Balsamo (2011) argues that higher education needs a “reboot” in order to engage with new pedagogies relevant to today’s learners and their prospective professions. Such a reboot requires curriculum redesign, and Laurillard et al., (2011) argue that curriculum design should be a collaborative process, and should be regarded as a valid design science (Laurillard, 2012). The challenge of innovation in curriculum design is enabling lecturers to think differently or creatively about pedagogy, content delivery, and assessment, this effectively involves a culture change or ontological shift (Chi & Hausmann, 2003) where the role of the teacher, the learner, and technology are reconceptualised. Hase and Kenyon (2007) note that “people only change in response to a very clear need. This usually involves distress such as confusion, dissonance, and fear or a more positive motive such as intense desire”. Thus some form of catalyst is required to bring about pedagogical change. We argue that mobile social media is such a catalyst (Kukulska-Hulme, 2010) that enables a pedagogical refocus from teacher-directed content delivery to student-generated content and student-generated learning contexts. This refocus can be viewed as part of a continuum of pedagogical change enabled by new and emerging technologies, and the emergence of mobile social media in particular. We illustrate this continuum in Table 1.

Table 1.
Post Web 2.0 continuum
199520052013
• Web 1.0.
• Teacher.
• LMS.
• Content delivery.
• Web 2.0.
• Student.
• ePortfolio.
• Student-generated content.
• Mobile.
• Collaboration.
• Connectivism.
• Creativity.
• Student-generated contexts.

→ THE PROBLEM
Use the passage on curriculum redesign and mobile social media to answer these questions.
1. What does Balsamo (2011) argue that higher education needs in order to engage with new pedagogies?
2. According to Hase and Kenyon (2007), in response to what do people only change?
3. What title is given to Table 1?

→ MATERIAL PROVIDED
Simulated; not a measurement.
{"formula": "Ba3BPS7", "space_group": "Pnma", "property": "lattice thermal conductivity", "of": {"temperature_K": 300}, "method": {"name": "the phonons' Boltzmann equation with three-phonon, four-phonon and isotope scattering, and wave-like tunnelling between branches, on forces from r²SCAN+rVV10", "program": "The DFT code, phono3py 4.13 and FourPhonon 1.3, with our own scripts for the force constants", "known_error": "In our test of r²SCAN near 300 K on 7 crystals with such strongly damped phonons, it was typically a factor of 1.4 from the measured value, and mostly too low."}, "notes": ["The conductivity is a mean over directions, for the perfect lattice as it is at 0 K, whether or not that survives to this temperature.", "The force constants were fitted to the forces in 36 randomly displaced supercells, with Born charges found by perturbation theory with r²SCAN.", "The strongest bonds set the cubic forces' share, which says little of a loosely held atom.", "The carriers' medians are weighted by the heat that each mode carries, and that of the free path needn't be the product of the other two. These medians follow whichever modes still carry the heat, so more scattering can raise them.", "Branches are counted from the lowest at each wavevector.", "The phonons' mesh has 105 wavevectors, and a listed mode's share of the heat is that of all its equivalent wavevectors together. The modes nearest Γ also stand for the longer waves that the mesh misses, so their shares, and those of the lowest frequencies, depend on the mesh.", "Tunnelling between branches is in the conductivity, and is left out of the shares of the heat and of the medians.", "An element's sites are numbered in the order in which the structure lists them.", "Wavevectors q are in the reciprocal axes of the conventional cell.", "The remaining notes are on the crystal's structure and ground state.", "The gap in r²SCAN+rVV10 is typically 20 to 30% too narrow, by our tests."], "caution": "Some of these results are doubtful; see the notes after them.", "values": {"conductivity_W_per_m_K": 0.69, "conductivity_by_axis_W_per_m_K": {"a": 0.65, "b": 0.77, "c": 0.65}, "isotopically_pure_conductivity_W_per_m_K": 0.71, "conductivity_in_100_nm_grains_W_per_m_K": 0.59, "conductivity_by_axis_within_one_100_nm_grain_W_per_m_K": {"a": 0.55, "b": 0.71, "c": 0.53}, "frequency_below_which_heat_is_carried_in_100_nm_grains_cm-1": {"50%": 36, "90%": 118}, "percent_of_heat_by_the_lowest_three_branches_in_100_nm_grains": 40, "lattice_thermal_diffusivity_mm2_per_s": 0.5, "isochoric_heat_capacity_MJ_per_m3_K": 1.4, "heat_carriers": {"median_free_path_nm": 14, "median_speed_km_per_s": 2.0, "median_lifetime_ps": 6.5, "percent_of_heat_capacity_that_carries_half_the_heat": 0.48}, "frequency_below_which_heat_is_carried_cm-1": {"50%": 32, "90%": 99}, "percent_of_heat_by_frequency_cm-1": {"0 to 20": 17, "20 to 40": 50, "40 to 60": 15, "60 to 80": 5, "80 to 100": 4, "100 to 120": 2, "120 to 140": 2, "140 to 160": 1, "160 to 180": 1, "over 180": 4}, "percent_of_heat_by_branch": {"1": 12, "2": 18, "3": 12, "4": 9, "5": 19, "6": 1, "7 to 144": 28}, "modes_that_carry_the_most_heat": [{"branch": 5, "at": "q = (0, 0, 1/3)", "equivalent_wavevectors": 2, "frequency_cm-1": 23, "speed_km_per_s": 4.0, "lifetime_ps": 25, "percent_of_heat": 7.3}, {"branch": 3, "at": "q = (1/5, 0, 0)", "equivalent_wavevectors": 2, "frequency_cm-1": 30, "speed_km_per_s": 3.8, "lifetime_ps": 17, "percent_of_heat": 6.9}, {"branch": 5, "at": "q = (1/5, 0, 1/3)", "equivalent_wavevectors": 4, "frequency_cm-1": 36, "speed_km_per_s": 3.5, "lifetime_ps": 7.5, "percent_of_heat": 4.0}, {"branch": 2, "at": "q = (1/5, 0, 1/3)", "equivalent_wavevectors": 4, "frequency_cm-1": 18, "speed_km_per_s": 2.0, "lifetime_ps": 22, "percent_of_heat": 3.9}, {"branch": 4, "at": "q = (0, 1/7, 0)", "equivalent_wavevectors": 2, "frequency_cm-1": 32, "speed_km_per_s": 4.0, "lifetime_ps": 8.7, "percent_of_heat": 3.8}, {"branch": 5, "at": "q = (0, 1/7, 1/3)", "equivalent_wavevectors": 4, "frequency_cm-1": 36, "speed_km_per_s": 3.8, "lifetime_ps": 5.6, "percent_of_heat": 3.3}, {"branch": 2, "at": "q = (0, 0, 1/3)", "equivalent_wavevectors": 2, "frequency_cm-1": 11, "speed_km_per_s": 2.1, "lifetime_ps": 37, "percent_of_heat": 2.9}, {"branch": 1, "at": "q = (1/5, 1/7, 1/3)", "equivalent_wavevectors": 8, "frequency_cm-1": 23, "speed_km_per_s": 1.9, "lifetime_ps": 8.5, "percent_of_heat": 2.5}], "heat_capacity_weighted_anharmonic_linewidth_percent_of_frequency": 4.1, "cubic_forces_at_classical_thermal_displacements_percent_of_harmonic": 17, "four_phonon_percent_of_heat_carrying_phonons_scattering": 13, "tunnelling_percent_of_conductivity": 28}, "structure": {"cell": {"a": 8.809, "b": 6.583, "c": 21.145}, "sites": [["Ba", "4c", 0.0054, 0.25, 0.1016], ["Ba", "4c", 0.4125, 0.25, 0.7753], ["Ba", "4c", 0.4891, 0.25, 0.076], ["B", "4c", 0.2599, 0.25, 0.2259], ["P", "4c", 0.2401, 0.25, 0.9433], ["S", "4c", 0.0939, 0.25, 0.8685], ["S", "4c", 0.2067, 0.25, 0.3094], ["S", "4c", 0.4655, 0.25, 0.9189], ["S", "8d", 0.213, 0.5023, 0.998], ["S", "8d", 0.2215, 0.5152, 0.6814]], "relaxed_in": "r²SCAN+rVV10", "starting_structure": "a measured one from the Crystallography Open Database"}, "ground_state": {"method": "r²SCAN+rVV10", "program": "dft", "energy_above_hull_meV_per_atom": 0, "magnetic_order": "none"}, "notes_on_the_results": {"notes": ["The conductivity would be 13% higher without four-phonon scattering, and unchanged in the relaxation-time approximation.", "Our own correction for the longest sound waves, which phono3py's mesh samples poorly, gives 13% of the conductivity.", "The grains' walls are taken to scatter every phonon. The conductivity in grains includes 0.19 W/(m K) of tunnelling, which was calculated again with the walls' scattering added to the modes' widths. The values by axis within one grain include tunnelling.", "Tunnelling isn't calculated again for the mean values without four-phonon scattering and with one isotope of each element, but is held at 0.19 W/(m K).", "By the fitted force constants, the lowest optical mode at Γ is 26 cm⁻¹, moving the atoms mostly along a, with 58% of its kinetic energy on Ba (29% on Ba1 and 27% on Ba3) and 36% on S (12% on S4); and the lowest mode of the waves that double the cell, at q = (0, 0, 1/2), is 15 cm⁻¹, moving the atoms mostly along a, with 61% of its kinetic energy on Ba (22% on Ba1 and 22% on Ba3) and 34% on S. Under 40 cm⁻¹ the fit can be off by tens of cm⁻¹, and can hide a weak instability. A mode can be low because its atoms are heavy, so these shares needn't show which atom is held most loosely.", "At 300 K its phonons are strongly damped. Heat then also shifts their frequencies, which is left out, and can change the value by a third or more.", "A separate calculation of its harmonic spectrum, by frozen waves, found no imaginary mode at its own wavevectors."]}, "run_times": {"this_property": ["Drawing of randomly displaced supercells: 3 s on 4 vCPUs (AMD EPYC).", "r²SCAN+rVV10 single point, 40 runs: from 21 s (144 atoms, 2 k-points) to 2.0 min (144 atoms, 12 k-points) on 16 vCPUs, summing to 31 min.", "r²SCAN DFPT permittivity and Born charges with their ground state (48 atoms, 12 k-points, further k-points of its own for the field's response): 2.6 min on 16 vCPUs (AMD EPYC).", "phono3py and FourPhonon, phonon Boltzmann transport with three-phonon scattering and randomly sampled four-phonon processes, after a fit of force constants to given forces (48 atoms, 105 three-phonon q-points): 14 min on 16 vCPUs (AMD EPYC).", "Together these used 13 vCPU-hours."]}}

→ SOLUTION TO THIS EXERCISE
1. A "reboot"
2. A very clear need
3. Post Web 2.0 continuum